INSERT DESCRIPTIONA creation by Russian designer Antonina Shapovalova. (Photo: Alexander Natruskin/Reuters)
Paris, Milan, New York. Moscow?

Russian designers are now wrapping up their own fashion week, hoping that with the country’s new wealth and growing taste for fine clothes that they can begin to attract the kind of attention that has long been showered on their European counterparts.
It’s not as far-fetched as it sounds.

Russian models, such Natalia Vodianova, have gained widespread acclaim in recent years, while several designers, including Aleksandr Terekhov and Denis Simachev, have become regulars in Milan and New York and opened stores from Kuwait to Japan to the United States.
The rise of the fashion industry has been fueled by the strong economy, itself a beneficiary of high oil prices, as well as a fashion-conscious public. Visitors to Moscow and St. Petersburg are often startled at how well-dressed Russian women are when compared to Americans. The domestic clothing market has been growing at 20 percent a year, and people here spend twice as much as other Europeans on clothes.

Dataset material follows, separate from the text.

First-principles data

Q: What does LC-ωPBE-D3(BJ)/SMD//B3LYP-D4 give for the wet-etch step in which HF and H3O⁺ in water jointly break the Si-N bond of the SiCN cluster model Si(NH2)3-N(CH3)SiH3 (associative mechanism, 3 additional explicit waters, preformed etchant complex at 1 mol/L) (remark: this method missed its lab check)?
A: The Gibbs energy of the third intermediate relative to the separated reactants (adduct, 25 °C) is -156.2 kJ/mol, the Gibbs energy of the fourth intermediate relative to the separated reactants (adduct, 25 °C) is -127.5 kJ/mol, the Gibbs energy of the fifth transition state relative to the separated reactants (H transfer, 25 °C) is -124.5 kJ/mol, the Gibbs energy of the fifth intermediate relative to the separated reactants (adduct, 25 °C) is -132.6 kJ/mol, the Gibbs energy of the sixth transition state relative to the separated reactants (Si-N breaks, 25 °C) is -110.7 kJ/mol and the Gibbs energy of the product complex relative to the separated reactants (25 °C) is -207.4 kJ/mol.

This year’s Fashion Week in Moscow featured prominent homegrown designers, who are trying to emerge after years of being overshadowed by Western labels.

Valentin Yudashkin and Igor Chapurin used their collections to emphasize the luxury and symbolism that seems to accompany anything linking Russia to its imperial past.

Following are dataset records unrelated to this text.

Calculations on theta-phase CuAl2, (112)[1-10] symmetric tilt GB, Mg on Al site (substituting for Al 2.8 Å from the boundary plane, one solute atom per 0.83 nm²) with r2SCAN (remark: not checked against measurements) yield a segregation energy relative to a substitutional site in bulk CuAl2 (negative = favorable segregation) of -0.21 eV.

With ωB97M-V//ωB97X-D3(BJ), we obtain for bond cleavage in isolated CoI(CO)3⁻ giving CoI(CO)2⁻ + CO (remark: not checked against measurements; spin-contaminated) a dissociation energy D_0 of 1.13 eV.

Calculations on the gas-phase dissociation GeH2(vinyl) → GeH(vinyl) + H with r²SCAN-D4//ωB97X-D3(BJ) (remark: not checked against measurements) yield a bond dissociation energy at 0 K of 2.48 eV.

Calculations on a surface Ti atom (bonded to 6 Si, and to 2 O of the adsorbate; 0.1 Å above the adsorbate-free surface's top heavy atom) beside intact adsorbed RuO4 on clean C54-TiSi2(001) slab (coverage 0.64 per nm²) with r²SCAN ΔSCF on r²SCAN+rVV10 geometries (remark: its lab check passed, but had no case like this; the thin slab distorts; the surface is metastable, as it has a lower form; partly dissociated, with a bond stretched by over 18%; at best metastable, as a reacted form is lower; a bond of the surface opens) yield a ΔBE(Ti 2p3/2) vs. the substrate peak of 1.02 eV, an initial-state Ti 2p3/2 chemical shift referenced to the substrate signal of 1.38 eV and a Ti 2p3/2 final-state shift vs. the substrate line of -0.36 eV.

With HSE06 ΔSCF on r²SCAN geometries, we obtain for a complex of an O-on-N substitution and a Zn-on-Ga substitution in α-gallium nitride (charge 0, atom: Ga with 3 N at 1.92 to 1.93 Å and 1 O at 1.96 Å, 2.0 Å from the defect) (remark: such values missed their lab check, which had only other elements) a ΔBE(Ga 2p) vs. defect-free bulk of 0.47 eV.

With rev-vdW-DF2//r²SCAN+rVV10, we obtain for tricarbonyl(trimethylenemethane)ruthenium adsorbed on a full inhibitor layer of (dimethylamino)trimethylsilane (bound by SiMe3(NMe2) + H* → SiC3H9* + C2H7N; 3.0 per nm²) on hydroxylated monoclinic ZrO2(-111), with 4.5 bridging OH per nm² (1.33 nm² cell) (remark: not checked against measurements) a molecular ΔE_ads (negative for binding) of -0.39 eV.

With ωB97M-V//PBE0-D3(BJ), we obtain for the gas-phase reaction Ru(hfac)2(CO)2 → Ru(hfac)(CO)2 + hfac (hfac: hexafluoroacetylacetonato) (remark: not checked against measurements) a bond strength as the dissociation enthalpy at T = 298 K of 336.8 kJ/mol, a reaction free energy at 298 K and 1 bar of 265 kJ/mol, a reaction free energy at 500 K and 1 bar of 215 kJ/mol and a reaction free energy at 700 K and 1 bar of 165 kJ/mol.

Calculations on the etch step (*N)2(*NH)SiF + H2O(g) → (*N)(*NH)SiF(OH) + *NH (H2O breaking the Si-N back bond (to *N)) on a-Si3N4 with 4.3 NH2/nm² and 4.3 NH/nm² (at the Si that starts bonded to F at 1.61, N at 1.70, N at 1.78 and N at 1.82 Å, whose 1.82 Å bond breaks, 1.16 nm² cell) with rev-vdW-DF2//r²SCAN+rVV10 (remark: r2SCAN+rVV10 missed its lab check on barriers; its edge-sharing tetrahedra may be unusually reactive; one patch of a glass that a learned potential made; one site of one small amorphous model; the surface is metastable, as it has a lower form) yield an E_act (adsorbed reactants → TS) of 1.34 eV, an E(TS) − E(separated reactants) of 0.62 eV and a reverse barrier of 2.36 eV.

Calculations on the reaction Si-N + HF → Si-F + H-N of one molecule with one Si-N bond in Si-rich a-SiN:H with 13 at.% H (Si52N56H16 model) (at one 1.75 Å bond picked as typical, with the attacked Si bonded to 1 H and 3 N, and the leaving N to 3 Si at angles of 108° and 125° to the bond) with r²SCAN on r²SCAN+rVV10 geometries (remark: the same calculation in r2SCAN+rVV10 missed its lab check on reaction energies; the glass is a bond-switching model; the attacked bond doesn't fully break) yield an energy of reaction from the separated gas molecule and glass, negative when energetically favored of 0.42 eV.

With r2SCAN, we obtain for H migration by the interstitial mechanism in ZnTe in F-43m (path: the lowest for long-range travel, charge +1) (remark: not checked against measurements) a diffusion energy barrier of 0.46 eV.

With transition-state theory on optB88-vdW//r²SCAN+rVV10, we obtain for MoCl5 adsorbed on a full inhibitor layer of aniline (bound by aniline → C6H6N* + ½ H2; 2.0 per nm²), less one molecule per cell, on bare Co(0001) (1.47 nm² cell, gas at 10 Pa) (remark: not checked against measurements; its electronic state is in doubt; with estimated vibrations) a log10 of the fractional coverage of physisorbed or chemisorbed intact molecules in equilibrium with the gas at 400 °C, not counting reactions of 0.0.

Calculations on O-adsorbed Al(111) (θ = 29.0 O/nm², initially adsorbate-free surface) (0.83 nm² cell) with r²SCAN+rVV10 (remark: a rebuilt layer, which a real surface needn't reach) yield a nbb,broken per simulation cell of 72.

Calculations on SrNi2Ge in P63/mmc, #194 with r²SCAN with spin–orbit coupling (remark: not checked against measurements) yield a total Fermi surface area, summed over both spins of 28.0 Å⁻², an average Fermi velocity of 6.23 ×10⁵ m/s and a g(EF), electronic density of states per atom at the Fermi level of 0.554 states/(eV atom).

Calculations on the gas-phase reaction Sn(iBu)4 → Sn(iBu)3 + iBu with PBE0-D3(BJ) yield a bond strength as the dissociation enthalpy at T = 298 K of 270.2 kJ/mol and an entropy change of the reaction at 298 K and 1 bar of 213 J/(mol K).

Calculations on AlH2* + CoCl2* -> AlH2Cl* + CoCl* on Al/Co-terminated CoAl (110) with harmonic transition-state theory on rev-vdW-DF2 (remark: this method missed its lab check on barriers; the program warned about an electronic state; the saddle is only one stage's, and another may be higher; DFT didn't follow the whole path) yield a log₁₀(k_−1/s⁻¹), reverse step, per site with θ = 1 for each reacting adsorbate, T = 300 °C of 2.2.

Calculations on the etch step HCl(g) → Cl (on 2 Hf) + H (on 1 O) (HCl splitting its H-Cl bond, starting over Hf and O) on bare monoclinic HfO2(001) (1.06 nm² cell) with HSE06-D3(BJ)//r²SCAN+rVV10 (remark: not checked against measurements; other bonds change too; the surface is metastable, as it has a lower form) yield a ΔE_rxn for the same dissociation from isolated reactants to the lowest-energy product located (not necessarily the bonding shown in the equation) of -3.17 eV.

“Russian fashion has been given back to us, it’s arrived,” Mr. Yudashkin said.

Industry experts say the focus on Czarist themes could reflect a certain maturity within Russian fashion, and its new style and stars have moved past earlier incoherence when designers would throw fur at a jacket and call it haute couture.

A Czarist theme is also present in the new uniforms for Russia’s military, which Mr. Yudashkin and Mr. Chapurin designed and which are supposed to be “sexier” and more fashionable than Soviet style uniforms.

Mr. Yudashkin is popular not only with the public and the military, but also with the wife of Dmitri A. Medvedev, Russia’s next president, Svetlana, who is said to be a regular customer.

Of course, while it is unlikely that Moscow will eclipse Milan or New York as a capital of haute couture any time soon, Russian designers have already achieved one sign of success: they have to worry about counterfeiters.